Still in this context, it could be possible that the mixed strength-speed training
protocol proposed by Koundourakis et al. [9], applied
1–2 times a week, was a more effective stimulus for these players,
increasing CMJ and T10m performance, while avoiding excessive training load and
insufficient recovery.
Interventions with professional soccer players present two evident problems: the lack
of control over some aspects of the intervention and the nonexistence of control
groups that receive the same attention from the coaching staff during the
intervention [21]. It is surprising that the majority
of the proposed strength training protocols improved athletic performance but did
not present significant differences from the players who did not perform a specific
strength-training protocol. As mentioned above, this could be partially explained
by
the concurrent effects of endurance and strength-power adaptations, which typically
occur during congested soccer seasons and pre-seasons [17][19][20][21][24]. However, there are studies showing that regular
technical-tactical training sessions and high intensity interval running can be
simultaneously performed with strength training in order to enhance the strength and
endurance capacities of professional soccer players [11][20][21]. Accordingly, McGawley et al. [11] (Swedish First Division) analyzed the effects of
performing a physical training program 3 times per week during a 5-week preseason
on
some soccer-specific variables and compared the impacts of completing high intensity
training (HIT) and strength-power training sessions in different orders within the
same session. The authors observed a positive effect of the concurrent training
approach on key measures of soccer performance (increased CMJ from 1.9 to 7%
and T10m from -1.4 to 2.2%), but the order of completing HIT and
strength-power training seemed not to affect performance adaptations. Equally, Wong
et al. [20] proposed training protocols where high
intensity interval running was concurrently performed with heavy strength training
based on 8 weeks, two sessions per week, comprising 4 sets of 6 repetitions of
vertically-oriented exercises (i.e., half squats and jump squats) at 85%1RM,
with a 3-min recovery. The professional soccer players presented decreases in T10m
time (~6%) and increases in aerobic capacity with significant
differences compared to the control group. Therefore, additional studies are still
needed to better elucidate the influence of concurrent training practices on the
physical performance of professional soccer players.
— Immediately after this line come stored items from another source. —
First-principles data

reaction Rh(hfac)* + O* → Rh* + CF3C(O)2CHC(CF3)O* on Rh(111), hfac: hexafluoroacetylacetonate by r2SCAN+rVV10//rev-vdW-DF2 (remark: the same calculation in rev-vdW-DF2 missed its lab check; the saddle is only one stage's, and another may be higher; DFT didn't follow the whole path; the slab's lower magnetic state isn't used) -> transition-state energy relative to the separately adsorbed reactants 1.60 eV
reaction Sc(Me-amd)* + H* → Sc* + HMe-amd* on Al/Sc-terminated Al3Sc(111), HMe-amd: N,N'-dimethylacetamidine, Me-amd: N,N'-dimethylacetamidinate by r2SCAN+rVV10//rev-vdW-DF2 (remark: the same calculation in rev-vdW-DF2 missed its lab check; the saddle is only one stage's, and another may be higher; the barrier may be too low, as DFT didn't follow the whole path; DFT didn't follow the whole path) -> transition-state energy relative to the separately adsorbed reactants 2.63 eV
the reaction TiCl4* + H* → TiCl3* + HCl* on Al-terminated Al3Ti(110) by rev-vdW-DF2 (remark: this method missed its lab check) -> transition-state energy relative to the separately adsorbed reactants 1.89 eV
elementary step MoCl$_5$* + Si* → MoCl$_4$* + SiCl* on Mo(321) by r2SCAN+rVV10//rev-vdW-DF2 (remark: the same calculation in rev-vdW-DF2 missed its lab check; the barrier may be far too high, as the path may not begin at the reactant's lowest pose; only an estimate, as no saddle converged) -> transition-state energy relative to the separately adsorbed reactants 2.35 eV
Me-amd* + CH$_3$CH$_2$OH* → HMe-amd* + CH$_3$CH$_2$O* on the Cu(111) surface, HMe-amd: N,N'-dimethylacetamidine, Me-amd: N,N'-dimethylacetamidinate by rev-vdW-DF2 (remark: this method missed its lab check) -> transition-state energy relative to the separately adsorbed reactants 0.00 eV
elementary step CCHCCHO* + O* → CCHCCO* + OH* on Ru(10-15) by optB88-vdW//rev-vdW-DF2 (remark: the same calculation in rev-vdW-DF2 missed its lab check; a much lower path may exist) -> transition-state energy relative to the separately adsorbed reactants 2.27 eV
WCl$_5$* + Si* -> WCl$_4$* + SiCl* step on the Si-terminated tetragonal WSi$_2$(112) slab by rev-vdW-DF2 (remark: this method missed its lab check; a lower path, on which other bonds change too, may exist; a reactant or product has no intact minimum) -> transition-state energy relative to the separately adsorbed reactants 1.00 eV
the reaction ZrCp2* + H* → Zr(Cp)* + CpH* on Si-terminated ZrSi2(021) (axes c < a < b) by optB88-vdW//rev-vdW-DF2 (remark: the same calculation in rev-vdW-DF2 missed its lab check; the path may rise further; only an estimate, as no saddle converged) -> transition-state energy relative to the separately adsorbed reactants 1.84 eV
elementary step WHF$_5$* + H* → WF$_5$* + H$_2$* on W(110) by optB88-vdW//rev-vdW-DF2 (remark: the same calculation in rev-vdW-DF2 missed its lab check; only an estimate, as no saddle converged) -> transition-state energy relative to the separately adsorbed reactants 0.61 eV
reaction NiHCl* + H* → NiCl* + H$_2$* on the Al/Ni-terminated NiAl(110) surface by RPBE//rev-vdW-DF2 -> transition-state energy relative to the separately adsorbed reactants 0.90 eV
step NiCl$_2$* + H* → NiCl* + HCl* on the Ni-terminated δ-Ni$_2$Si(100) surface (axis setting b < a < c) by RPBE//rev-vdW-DF2 (remark: the saddle has no imaginary mode on a rigid slab) -> transition-state energy relative to the separately adsorbed reactants 1.02 eV
reaction Ti(N(CH3)2)2* + H* → Ti(N(CH3)2)* + HN(CH3)2* on Al-terminated γ-TiAl(110) by rev-vdW-DF2 (remark: this method missed its lab check; the saddle is only one stage's, and another may be higher; DFT didn't follow the whole path) -> transition-state energy relative to the separately adsorbed reactants 1.72 eV
Ir(CH$_2$CHCHCH$_2$)* + O* → Ir* + CH$_2$CHCHCH$_2$O* on Ir(211) by RPBE//rev-vdW-DF2 (remark: the saddle is only one stage's, and another may be higher; a much lower path may exist; DFT didn't follow the whole path) -> transition-state energy relative to the separately adsorbed reactants 3.11 eV
the reaction Ta(NH2)F5* + H* → Ta(NH2)F4* + HF* on N-terminated ε-TaN(10-11) by rev-vdW-DF2 (remark: this method missed its lab check; a bond is so stretched that an adsorbate may be little more than its pieces; freeing the products takes more than this barrier; the barrier may be far too high, as the path may not begin at the reactant's lowest pose; the path may not begin at the reactant's pose; only an estimate, as no saddle converged; a reactant or product has no intact minimum) -> transition-state energy relative to the separately adsorbed reactants 1.52 eV
reaction Ti(CH$_3$)(NH)Cl$_3$* + H* → Ti(NH)Cl$_3$* + CH$_4$* on the N/Ti-terminated TiN(100) surface by RPBE//rev-vdW-DF2 -> transition-state energy relative to the separately adsorbed reactants 1.10 eV
reaction TaCl$_5$* + SiCl$_3$* → TaCl$_4$* + SiCl$_4$* on the Si-terminated TaSi$_2$(10-12) surface by r2SCAN+rVV10//rev-vdW-DF2 (remark: the same calculation in rev-vdW-DF2 missed its lab check; the surface itself rearranges; the barrier may be far too high, as the path may not begin at the reactant's lowest pose; further bonds break past the saddle) -> transition-state energy relative to the separately adsorbed reactants 1.64 eV
H$_2$O(a) + Br(a) → HBr(a) + OH(a) on tetragonal MoSi$_2$(112) (Si-terminated) by r2SCAN+rVV10//rev-vdW-DF2 (remark: the same calculation in rev-vdW-DF2 missed its lab check; a lower minimum lies just before the saddle; the top lies below the separated reactants or products) -> transition-state energy relative to the separately adsorbed reactants 0.31 eV
elementary step CH$_2$C(C)NCHC* + O* → CHC(C)NCHC* + OH* on Ni(111) by RPBE//rev-vdW-DF2 -> transition-state energy relative to the separately adsorbed reactants 1.35 eV
reaction H2* + Cl* → HCl* + H* on Al-terminated θ-CuAl2(001) by RPBE//rev-vdW-DF2 -> transition-state energy relative to the separately adsorbed reactants 1.59 eV
reaction MoCl* + H* → Mo* + HCl* on Mo/N-terminated β-Mo2N(001) by optB88-vdW//rev-vdW-DF2 (remark: the same calculation in rev-vdW-DF2 missed its lab check) -> transition-state energy relative to the separately adsorbed reactants 2.84 eV
reaction H$_2$O* + Cl* → HCl* + OH* on the Ni/Si-terminated NiSi(111) surface by r2SCAN+rVV10//rev-vdW-DF2 (remark: the same calculation in rev-vdW-DF2 missed its lab check; the top lies below the separated reactants or products) -> transition-state energy relative to the separately adsorbed reactants 0.59 eV
reaction IrH(PF$_3$)$_4$* + H* → Ir(PF$_3$)$_4$* + H$_2$* on the Al/Ir-terminated IrAl(110) surface by rev-vdW-DF2 (remark: this method missed its lab check; only an estimate, as no saddle converged) -> transition-state energy relative to the separately adsorbed reactants 2.16 eV
reaction tmeda* + O* → CH3N(CH3)CH2CHN(CH3)CH3* + OH* on Co(0001), tmeda: tetramethylethylenediamine by RPBE//rev-vdW-DF2 (remark: a lower path, on which other bonds change too, may exist) -> transition-state energy relative to the separately adsorbed reactants 1.60 eV
reaction MoF$_6$* + SiH$_3$* → MoF$_5$* + SiH$_3$F* on the Si-terminated Mo$_3$Si(110) surface by RPBE//rev-vdW-DF2 (remark: DFT didn't follow the whole path; further bonds break past the saddle) -> transition-state energy relative to the separately adsorbed reactants 1.07 eV
the reaction H2O* + O* → 2 OH* on Si-terminated NiSi2(111) by rev-vdW-DF2 (remark: this method missed its lab check) -> transition-state energy relative to the separately adsorbed reactants 0.00 eV
the reaction SiH4* + F* → SiH3* + HF* on Si-terminated C49-TiSi2(021) (axes a < c < b) by r2SCAN+rVV10//rev-vdW-DF2 (remark: the same calculation in rev-vdW-DF2 missed its lab check; a lower path, on which other bonds change too, may exist) -> transition-state energy relative to the separately adsorbed reactants 1.47 eV
*Si$_2$H$_6$ + *I → *SiH$_3$SiH$_2$ + *HI over Si-terminated TiSi(210) (cell axes b < c < a) by rev-vdW-DF2 (remark: this method missed its lab check; an adsorbate has partly split; the barrier may be far too high, as the path may not begin at the reactant's lowest pose; only an estimate, as no saddle converged) -> transition-state energy relative to the separately adsorbed reactants 2.04 eV
reaction RuCl(CO)$_3$* + AlH$_3$Cl* → RuHCl(CO)$_3$* + AlH$_2$Cl* on the Al-terminated RuAl(100) surface by optB88-vdW//rev-vdW-DF2 (remark: the same calculation in rev-vdW-DF2 missed its lab check; only an estimate, as no saddle converged) -> transition-state energy relative to the separately adsorbed reactants 1.07 eV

In general, researchers suggest that the lack of differences between experimental
and
control groups commonly found after strength training interventions in soccer
players may be due to inadequate (low) volumes and frequencies of resistance
training sessions throughout the professional soccer seasons, especially when
compared to the total training content [8][10][17][24]. In fact, it is widely known that the specific
soccer training (i.e., technical-tactical sessions) places competing demands on
complementary training sessions [11], which may
compromise the proper development of speed- and power-related performance.
Therefore, at least for the moment, it appears that the only practical solution is
to search for more time-efficient strength and power training strategies, which are
viable and effective in real soccer scenarios.
Conclusions
After examining the data available in the literature, it is possible to infer that
strength training – in the way it has been applied - may have a limited
impact on the short-sprint and jump performance of elite soccer players. The
congested fixture schedules and the high-volume of soccer-specific training usually
performed by these players during some specific training phases likely contribute
to
these “reduced effects”. Coaches and sport scientists are advised to
prioritize time-efficient training strategies as well as to use any available time
(e.g., warm-up sessions) in an attempt to maximize the strength development of elite
soccer players, since an increased number of matches, journeys, and training
sessions are commonplace in modern soccer.